◆ About this exercise: Among the entries below, only the lines starting at the one with "Se 2.204 0 12.643" and ending at the one with "Se 2.172 3.761 18.917", both included, are to be printed exactly.

Stored items:
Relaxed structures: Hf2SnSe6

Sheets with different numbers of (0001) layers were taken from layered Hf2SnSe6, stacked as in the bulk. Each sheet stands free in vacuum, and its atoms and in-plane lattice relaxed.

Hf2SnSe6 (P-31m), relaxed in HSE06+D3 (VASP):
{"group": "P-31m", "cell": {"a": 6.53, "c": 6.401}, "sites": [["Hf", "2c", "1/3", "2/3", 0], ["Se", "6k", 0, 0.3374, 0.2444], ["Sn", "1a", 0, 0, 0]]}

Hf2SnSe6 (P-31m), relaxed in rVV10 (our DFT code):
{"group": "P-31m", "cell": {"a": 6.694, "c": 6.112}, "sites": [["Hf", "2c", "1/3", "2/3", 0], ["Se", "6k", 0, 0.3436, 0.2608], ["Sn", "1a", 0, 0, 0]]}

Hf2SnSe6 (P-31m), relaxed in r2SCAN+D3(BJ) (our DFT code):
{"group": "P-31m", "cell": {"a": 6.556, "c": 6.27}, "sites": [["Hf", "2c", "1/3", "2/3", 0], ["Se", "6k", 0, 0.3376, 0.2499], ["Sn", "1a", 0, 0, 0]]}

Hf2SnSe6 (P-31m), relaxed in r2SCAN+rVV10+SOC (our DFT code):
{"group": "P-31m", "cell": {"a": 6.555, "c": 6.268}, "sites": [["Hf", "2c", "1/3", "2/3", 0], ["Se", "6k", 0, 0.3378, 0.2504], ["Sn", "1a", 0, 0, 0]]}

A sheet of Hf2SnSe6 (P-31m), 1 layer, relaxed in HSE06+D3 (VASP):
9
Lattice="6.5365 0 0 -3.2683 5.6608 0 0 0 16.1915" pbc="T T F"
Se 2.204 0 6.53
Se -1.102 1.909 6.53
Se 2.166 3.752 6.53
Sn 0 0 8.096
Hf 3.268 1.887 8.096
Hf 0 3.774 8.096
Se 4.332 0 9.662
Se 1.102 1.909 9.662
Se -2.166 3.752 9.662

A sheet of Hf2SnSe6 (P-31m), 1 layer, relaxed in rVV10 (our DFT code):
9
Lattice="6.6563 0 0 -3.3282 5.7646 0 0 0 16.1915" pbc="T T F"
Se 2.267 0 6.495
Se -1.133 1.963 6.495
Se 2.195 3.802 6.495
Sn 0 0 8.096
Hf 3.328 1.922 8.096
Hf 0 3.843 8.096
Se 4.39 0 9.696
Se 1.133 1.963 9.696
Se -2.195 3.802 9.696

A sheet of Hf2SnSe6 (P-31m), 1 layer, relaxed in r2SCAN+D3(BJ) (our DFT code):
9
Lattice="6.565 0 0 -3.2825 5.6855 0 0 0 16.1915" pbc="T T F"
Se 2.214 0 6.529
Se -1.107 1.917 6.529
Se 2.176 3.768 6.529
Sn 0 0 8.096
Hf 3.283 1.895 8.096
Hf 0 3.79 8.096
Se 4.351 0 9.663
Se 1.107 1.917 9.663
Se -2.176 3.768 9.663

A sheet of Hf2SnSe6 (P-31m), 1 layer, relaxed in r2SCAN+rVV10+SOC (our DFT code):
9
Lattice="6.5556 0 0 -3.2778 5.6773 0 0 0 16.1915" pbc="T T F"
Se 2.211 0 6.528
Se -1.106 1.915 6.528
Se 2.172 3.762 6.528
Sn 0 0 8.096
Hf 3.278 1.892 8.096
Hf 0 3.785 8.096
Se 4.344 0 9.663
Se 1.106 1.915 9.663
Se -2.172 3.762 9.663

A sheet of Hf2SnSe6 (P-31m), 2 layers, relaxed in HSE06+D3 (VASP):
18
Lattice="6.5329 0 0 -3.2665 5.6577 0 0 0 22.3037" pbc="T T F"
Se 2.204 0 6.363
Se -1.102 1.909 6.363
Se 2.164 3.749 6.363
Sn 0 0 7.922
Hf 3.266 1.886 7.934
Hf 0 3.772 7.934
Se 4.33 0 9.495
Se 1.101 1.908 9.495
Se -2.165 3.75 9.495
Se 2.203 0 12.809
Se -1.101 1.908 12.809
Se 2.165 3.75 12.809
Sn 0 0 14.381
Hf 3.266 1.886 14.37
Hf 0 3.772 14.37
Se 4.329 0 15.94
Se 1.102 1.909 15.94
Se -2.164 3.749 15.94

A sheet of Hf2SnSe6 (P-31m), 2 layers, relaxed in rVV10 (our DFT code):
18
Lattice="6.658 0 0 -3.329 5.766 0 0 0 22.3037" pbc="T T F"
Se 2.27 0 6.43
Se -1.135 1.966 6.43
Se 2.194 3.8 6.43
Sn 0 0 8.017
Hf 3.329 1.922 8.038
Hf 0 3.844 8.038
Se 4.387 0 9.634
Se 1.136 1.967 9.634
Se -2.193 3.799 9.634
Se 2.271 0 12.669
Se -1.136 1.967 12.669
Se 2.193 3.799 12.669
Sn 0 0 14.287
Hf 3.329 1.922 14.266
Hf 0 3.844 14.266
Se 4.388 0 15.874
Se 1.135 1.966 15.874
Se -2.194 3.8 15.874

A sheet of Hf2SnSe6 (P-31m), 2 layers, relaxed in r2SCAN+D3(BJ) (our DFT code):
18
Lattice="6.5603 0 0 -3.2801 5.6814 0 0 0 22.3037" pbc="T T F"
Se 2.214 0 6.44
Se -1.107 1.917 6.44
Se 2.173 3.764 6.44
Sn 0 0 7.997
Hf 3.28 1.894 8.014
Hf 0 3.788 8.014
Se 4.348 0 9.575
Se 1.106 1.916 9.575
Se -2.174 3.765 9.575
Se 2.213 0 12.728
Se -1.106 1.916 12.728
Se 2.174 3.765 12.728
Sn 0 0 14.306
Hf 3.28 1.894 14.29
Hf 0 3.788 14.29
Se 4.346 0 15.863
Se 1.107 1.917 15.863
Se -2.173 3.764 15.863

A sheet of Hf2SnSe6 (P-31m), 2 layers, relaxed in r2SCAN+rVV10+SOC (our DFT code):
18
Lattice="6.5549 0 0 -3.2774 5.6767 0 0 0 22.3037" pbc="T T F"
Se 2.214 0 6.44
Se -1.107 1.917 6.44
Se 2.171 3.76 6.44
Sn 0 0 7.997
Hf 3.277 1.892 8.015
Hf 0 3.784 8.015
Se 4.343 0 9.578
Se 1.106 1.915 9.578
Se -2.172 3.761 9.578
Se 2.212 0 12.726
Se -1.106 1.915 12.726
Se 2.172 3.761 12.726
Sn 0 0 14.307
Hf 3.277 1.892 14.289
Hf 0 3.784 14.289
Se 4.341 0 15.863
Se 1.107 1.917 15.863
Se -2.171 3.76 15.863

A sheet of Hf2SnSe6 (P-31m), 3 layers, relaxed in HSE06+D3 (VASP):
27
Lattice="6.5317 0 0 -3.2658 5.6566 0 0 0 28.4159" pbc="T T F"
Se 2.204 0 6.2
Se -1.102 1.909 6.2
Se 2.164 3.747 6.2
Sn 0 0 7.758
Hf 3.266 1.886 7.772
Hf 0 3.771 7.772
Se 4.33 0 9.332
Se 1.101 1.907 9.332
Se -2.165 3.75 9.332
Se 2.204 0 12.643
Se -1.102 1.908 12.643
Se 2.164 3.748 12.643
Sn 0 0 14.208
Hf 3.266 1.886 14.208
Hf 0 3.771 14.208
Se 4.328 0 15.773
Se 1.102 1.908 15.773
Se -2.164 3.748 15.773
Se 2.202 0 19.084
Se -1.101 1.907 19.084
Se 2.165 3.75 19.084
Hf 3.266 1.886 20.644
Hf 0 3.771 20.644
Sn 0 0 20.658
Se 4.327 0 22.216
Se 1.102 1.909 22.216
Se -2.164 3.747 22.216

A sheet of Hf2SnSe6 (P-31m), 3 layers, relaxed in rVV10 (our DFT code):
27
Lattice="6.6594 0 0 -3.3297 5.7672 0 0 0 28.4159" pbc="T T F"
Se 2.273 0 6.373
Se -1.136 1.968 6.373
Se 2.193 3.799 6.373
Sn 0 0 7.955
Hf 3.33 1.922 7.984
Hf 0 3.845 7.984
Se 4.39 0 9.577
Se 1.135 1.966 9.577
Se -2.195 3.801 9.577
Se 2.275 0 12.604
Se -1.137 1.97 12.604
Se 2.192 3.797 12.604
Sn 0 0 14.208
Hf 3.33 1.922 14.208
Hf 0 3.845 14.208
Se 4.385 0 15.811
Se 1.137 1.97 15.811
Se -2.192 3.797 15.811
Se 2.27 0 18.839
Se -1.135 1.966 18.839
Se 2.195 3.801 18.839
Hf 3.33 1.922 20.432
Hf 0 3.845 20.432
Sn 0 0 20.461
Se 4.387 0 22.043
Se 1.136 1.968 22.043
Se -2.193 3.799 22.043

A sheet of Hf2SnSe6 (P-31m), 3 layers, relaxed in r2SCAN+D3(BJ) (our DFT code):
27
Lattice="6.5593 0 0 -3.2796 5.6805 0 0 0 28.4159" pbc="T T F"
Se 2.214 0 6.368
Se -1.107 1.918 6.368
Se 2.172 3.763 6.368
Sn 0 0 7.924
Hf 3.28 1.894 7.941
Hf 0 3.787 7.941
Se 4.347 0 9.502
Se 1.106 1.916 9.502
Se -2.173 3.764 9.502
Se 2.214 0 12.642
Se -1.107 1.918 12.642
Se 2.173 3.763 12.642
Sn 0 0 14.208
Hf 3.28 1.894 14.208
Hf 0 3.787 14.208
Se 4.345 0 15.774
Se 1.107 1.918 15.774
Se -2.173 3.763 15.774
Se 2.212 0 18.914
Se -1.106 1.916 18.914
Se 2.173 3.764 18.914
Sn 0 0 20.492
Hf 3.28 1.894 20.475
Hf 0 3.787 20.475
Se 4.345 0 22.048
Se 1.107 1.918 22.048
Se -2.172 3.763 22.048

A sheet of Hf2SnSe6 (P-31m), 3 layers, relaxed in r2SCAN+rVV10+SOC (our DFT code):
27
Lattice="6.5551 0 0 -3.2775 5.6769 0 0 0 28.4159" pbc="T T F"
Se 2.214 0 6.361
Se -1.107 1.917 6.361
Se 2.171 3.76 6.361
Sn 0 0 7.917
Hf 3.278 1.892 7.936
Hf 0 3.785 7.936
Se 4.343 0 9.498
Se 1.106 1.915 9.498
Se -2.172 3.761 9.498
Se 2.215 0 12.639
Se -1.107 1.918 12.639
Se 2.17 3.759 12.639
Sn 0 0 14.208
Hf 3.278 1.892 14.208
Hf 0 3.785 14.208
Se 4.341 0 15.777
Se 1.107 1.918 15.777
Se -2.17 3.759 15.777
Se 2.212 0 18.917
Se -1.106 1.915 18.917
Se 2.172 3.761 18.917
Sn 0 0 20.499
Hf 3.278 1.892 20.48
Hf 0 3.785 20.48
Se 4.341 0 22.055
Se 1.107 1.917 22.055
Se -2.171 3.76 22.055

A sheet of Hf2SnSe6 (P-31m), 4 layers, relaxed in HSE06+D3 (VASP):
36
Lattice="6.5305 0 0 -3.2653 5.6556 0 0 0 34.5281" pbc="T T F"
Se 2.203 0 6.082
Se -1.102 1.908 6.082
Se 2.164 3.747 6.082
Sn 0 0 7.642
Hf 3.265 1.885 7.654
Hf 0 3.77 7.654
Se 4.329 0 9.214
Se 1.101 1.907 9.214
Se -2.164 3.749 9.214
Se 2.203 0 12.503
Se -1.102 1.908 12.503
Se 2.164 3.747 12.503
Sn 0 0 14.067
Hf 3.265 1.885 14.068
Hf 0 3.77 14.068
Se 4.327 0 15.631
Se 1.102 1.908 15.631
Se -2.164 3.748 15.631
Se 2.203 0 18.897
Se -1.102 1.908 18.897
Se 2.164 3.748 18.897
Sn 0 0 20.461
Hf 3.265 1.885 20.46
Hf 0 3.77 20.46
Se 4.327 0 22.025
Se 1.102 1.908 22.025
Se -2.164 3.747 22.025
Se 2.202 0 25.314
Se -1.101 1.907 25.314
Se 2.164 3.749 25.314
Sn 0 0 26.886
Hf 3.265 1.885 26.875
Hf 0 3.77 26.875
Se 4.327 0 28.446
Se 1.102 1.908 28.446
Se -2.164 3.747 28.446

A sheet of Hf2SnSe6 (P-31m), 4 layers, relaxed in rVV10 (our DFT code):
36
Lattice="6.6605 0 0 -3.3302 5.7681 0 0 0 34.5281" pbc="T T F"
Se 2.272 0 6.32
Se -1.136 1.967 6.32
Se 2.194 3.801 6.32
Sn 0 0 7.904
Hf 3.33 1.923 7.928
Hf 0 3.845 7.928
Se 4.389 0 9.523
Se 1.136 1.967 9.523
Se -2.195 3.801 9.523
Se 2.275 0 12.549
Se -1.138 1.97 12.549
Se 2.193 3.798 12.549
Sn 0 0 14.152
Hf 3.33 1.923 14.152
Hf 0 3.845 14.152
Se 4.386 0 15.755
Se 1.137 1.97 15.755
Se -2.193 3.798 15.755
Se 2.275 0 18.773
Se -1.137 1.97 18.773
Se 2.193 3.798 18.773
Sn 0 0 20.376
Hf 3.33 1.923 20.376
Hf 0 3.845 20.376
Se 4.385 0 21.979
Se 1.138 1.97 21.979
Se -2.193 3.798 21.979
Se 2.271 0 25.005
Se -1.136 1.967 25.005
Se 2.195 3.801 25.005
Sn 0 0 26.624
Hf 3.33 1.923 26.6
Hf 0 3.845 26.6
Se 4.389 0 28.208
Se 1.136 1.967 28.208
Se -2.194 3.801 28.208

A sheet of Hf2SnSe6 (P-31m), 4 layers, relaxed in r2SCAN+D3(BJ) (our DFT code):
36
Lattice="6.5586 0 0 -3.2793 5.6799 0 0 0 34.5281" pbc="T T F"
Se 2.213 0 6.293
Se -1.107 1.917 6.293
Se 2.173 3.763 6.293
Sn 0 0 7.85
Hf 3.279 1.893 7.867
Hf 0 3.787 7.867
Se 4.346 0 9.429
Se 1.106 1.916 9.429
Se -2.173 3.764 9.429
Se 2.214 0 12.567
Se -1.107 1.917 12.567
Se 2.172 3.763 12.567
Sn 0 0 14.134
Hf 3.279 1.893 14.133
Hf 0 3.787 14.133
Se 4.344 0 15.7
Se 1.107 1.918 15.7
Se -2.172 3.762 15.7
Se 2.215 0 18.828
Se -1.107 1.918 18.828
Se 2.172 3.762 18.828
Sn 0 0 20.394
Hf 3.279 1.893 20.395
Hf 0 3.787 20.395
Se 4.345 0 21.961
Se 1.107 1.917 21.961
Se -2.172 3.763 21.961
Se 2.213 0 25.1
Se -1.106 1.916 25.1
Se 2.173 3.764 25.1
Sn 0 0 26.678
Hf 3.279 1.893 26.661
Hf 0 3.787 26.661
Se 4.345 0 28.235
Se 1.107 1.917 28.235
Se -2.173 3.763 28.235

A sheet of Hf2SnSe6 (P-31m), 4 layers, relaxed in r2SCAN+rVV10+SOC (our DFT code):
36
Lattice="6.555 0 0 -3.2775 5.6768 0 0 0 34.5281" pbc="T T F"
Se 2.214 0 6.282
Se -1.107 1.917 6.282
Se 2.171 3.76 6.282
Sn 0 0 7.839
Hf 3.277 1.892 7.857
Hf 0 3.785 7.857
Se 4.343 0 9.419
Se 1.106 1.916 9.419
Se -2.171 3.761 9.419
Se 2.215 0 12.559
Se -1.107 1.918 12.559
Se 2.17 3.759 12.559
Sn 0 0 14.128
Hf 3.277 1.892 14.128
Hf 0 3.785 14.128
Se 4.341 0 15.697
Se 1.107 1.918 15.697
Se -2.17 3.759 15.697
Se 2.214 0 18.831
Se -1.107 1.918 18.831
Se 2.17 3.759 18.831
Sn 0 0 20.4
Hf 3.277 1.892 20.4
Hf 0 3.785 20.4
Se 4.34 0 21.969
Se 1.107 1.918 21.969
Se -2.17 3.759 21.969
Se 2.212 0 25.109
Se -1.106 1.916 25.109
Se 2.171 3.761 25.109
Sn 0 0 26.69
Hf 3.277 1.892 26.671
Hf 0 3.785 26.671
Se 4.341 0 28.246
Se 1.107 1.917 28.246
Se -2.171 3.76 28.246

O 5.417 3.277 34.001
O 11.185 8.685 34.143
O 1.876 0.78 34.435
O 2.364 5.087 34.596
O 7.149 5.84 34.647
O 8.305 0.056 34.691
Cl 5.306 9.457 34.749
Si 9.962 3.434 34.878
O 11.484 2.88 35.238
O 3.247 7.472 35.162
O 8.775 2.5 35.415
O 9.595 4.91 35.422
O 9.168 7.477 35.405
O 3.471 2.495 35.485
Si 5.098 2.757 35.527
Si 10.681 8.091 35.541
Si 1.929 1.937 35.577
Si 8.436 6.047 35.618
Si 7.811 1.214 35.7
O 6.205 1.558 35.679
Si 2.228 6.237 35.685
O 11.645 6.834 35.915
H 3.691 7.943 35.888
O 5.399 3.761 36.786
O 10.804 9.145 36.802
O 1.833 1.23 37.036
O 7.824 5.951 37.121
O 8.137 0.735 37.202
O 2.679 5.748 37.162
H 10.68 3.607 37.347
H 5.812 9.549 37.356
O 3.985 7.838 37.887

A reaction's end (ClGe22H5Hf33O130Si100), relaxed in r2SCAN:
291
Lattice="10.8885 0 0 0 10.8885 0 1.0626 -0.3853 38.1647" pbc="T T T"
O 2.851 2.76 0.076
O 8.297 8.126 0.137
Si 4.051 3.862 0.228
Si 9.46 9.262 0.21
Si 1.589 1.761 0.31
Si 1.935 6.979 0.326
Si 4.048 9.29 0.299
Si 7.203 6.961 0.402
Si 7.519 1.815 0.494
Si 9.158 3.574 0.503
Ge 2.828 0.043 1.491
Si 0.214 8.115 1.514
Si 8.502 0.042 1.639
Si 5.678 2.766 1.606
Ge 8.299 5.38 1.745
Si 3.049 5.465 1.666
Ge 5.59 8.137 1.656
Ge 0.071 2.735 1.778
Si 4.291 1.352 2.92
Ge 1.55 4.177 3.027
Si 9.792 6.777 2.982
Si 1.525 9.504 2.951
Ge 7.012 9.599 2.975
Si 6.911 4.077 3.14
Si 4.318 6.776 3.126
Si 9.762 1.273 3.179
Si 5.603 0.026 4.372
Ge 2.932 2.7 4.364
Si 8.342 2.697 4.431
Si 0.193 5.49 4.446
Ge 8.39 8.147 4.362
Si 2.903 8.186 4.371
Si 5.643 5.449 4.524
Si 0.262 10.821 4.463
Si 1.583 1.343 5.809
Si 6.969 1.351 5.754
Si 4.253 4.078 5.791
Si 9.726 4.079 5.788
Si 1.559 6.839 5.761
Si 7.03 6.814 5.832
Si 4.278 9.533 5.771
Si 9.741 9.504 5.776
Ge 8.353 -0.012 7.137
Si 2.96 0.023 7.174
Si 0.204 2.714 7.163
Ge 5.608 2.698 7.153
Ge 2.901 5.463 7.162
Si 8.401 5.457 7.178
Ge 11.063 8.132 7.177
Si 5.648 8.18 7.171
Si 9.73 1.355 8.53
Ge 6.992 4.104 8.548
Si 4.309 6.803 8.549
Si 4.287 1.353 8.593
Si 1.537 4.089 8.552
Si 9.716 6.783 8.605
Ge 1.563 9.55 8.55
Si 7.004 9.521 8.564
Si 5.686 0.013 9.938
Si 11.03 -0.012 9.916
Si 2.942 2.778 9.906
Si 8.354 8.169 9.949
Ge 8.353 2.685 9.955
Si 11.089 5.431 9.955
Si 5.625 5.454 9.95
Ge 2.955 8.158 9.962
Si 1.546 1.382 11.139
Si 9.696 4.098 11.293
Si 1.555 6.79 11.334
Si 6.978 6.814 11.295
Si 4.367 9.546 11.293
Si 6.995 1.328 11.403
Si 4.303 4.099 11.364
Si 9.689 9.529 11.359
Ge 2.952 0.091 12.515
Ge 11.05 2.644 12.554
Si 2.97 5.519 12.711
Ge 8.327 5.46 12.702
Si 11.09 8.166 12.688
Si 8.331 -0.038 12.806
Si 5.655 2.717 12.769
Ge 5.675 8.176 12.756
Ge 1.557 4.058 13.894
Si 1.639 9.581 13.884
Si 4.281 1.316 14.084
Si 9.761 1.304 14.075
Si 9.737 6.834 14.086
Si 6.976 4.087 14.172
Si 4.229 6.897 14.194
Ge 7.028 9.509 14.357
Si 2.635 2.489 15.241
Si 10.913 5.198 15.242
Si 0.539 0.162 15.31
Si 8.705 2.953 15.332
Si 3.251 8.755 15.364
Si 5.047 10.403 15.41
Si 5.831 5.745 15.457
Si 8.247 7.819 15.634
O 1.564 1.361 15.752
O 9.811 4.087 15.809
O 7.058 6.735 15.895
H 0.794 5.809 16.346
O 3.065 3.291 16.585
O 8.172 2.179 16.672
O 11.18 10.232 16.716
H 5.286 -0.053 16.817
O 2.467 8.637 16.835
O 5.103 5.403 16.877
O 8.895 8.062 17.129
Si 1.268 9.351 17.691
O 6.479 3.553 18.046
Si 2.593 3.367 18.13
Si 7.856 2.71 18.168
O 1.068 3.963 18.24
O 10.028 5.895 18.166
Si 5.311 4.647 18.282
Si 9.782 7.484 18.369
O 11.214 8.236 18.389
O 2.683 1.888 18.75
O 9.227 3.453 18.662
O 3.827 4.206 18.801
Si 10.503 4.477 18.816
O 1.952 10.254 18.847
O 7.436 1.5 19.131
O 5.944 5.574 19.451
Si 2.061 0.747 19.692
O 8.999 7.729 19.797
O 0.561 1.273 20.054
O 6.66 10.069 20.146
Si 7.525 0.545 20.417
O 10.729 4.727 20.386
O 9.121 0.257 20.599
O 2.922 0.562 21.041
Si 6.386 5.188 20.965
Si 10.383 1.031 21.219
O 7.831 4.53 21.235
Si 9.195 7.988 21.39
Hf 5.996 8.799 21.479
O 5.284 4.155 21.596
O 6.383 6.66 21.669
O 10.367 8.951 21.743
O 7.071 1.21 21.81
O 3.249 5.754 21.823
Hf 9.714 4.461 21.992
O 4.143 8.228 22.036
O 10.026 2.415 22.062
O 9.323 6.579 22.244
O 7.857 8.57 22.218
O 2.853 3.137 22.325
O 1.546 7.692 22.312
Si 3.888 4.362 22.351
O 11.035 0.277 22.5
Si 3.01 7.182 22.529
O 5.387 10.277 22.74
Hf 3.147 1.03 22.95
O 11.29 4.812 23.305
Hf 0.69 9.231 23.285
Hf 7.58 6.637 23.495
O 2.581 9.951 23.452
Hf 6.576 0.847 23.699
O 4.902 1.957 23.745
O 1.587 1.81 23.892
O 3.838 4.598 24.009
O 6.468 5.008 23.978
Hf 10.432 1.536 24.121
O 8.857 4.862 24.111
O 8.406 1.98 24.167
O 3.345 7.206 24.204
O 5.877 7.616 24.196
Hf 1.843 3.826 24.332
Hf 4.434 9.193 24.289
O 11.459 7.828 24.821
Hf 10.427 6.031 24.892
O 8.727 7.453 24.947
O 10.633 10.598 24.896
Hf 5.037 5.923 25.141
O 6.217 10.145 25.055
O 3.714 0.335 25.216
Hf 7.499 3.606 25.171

◆ Answer below:
Se 2.204 0 12.643
Se -1.102 1.908 12.643
Se 2.164 3.748 12.643
Sn 0 0 14.208
Hf 3.266 1.886 14.208
Hf 0 3.771 14.208
Se 4.328 0 15.773
Se 1.102 1.908 15.773
Se -2.164 3.748 15.773
Se 2.202 0 19.084
Se -1.101 1.907 19.084
Se 2.165 3.75 19.084
Hf 3.266 1.886 20.644
Hf 0 3.771 20.644
Sn 0 0 20.658
Se 4.327 0 22.216
Se 1.102 1.909 22.216
Se -2.164 3.747 22.216

A sheet of Hf2SnSe6 (P-31m), 3 layers, relaxed in rVV10 (our DFT code):
27
Lattice="6.6594 0 0 -3.3297 5.7672 0 0 0 28.4159" pbc="T T F"
Se 2.273 0 6.373
Se -1.136 1.968 6.373
Se 2.193 3.799 6.373
Sn 0 0 7.955
Hf 3.33 1.922 7.984
Hf 0 3.845 7.984
Se 4.39 0 9.577
Se 1.135 1.966 9.577
Se -2.195 3.801 9.577
Se 2.275 0 12.604
Se -1.137 1.97 12.604
Se 2.192 3.797 12.604
Sn 0 0 14.208
Hf 3.33 1.922 14.208
Hf 0 3.845 14.208
Se 4.385 0 15.811
Se 1.137 1.97 15.811
Se -2.192 3.797 15.811
Se 2.27 0 18.839
Se -1.135 1.966 18.839
Se 2.195 3.801 18.839
Hf 3.33 1.922 20.432
Hf 0 3.845 20.432
Sn 0 0 20.461
Se 4.387 0 22.043
Se 1.136 1.968 22.043
Se -2.193 3.799 22.043

A sheet of Hf2SnSe6 (P-31m), 3 layers, relaxed in r2SCAN+D3(BJ) (our DFT code):
27
Lattice="6.5593 0 0 -3.2796 5.6805 0 0 0 28.4159" pbc="T T F"
Se 2.214 0 6.368
Se -1.107 1.918 6.368
Se 2.172 3.763 6.368
Sn 0 0 7.924
Hf 3.28 1.894 7.941
Hf 0 3.787 7.941
Se 4.347 0 9.502
Se 1.106 1.916 9.502
Se -2.173 3.764 9.502
Se 2.214 0 12.642
Se -1.107 1.918 12.642
Se 2.173 3.763 12.642
Sn 0 0 14.208
Hf 3.28 1.894 14.208
Hf 0 3.787 14.208
Se 4.345 0 15.774
Se 1.107 1.918 15.774
Se -2.173 3.763 15.774
Se 2.212 0 18.914
Se -1.106 1.916 18.914
Se 2.173 3.764 18.914
Sn 0 0 20.492
Hf 3.28 1.894 20.475
Hf 0 3.787 20.475
Se 4.345 0 22.048
Se 1.107 1.918 22.048
Se -2.172 3.763 22.048

A sheet of Hf2SnSe6 (P-31m), 3 layers, relaxed in r2SCAN+rVV10+SOC (our DFT code):
27
Lattice="6.5551 0 0 -3.2775 5.6769 0 0 0 28.4159" pbc="T T F"
Se 2.214 0 6.361
Se -1.107 1.917 6.361
Se 2.171 3.76 6.361
Sn 0 0 7.917
Hf 3.278 1.892 7.936
Hf 0 3.785 7.936
Se 4.343 0 9.498
Se 1.106 1.915 9.498
Se -2.172 3.761 9.498
Se 2.215 0 12.639
Se -1.107 1.918 12.639
Se 2.17 3.759 12.639
Sn 0 0 14.208
Hf 3.278 1.892 14.208
Hf 0 3.785 14.208
Se 4.341 0 15.777
Se 1.107 1.918 15.777
Se -2.17 3.759 15.777
Se 2.212 0 18.917
Se -1.106 1.915 18.917
Se 2.172 3.761 18.917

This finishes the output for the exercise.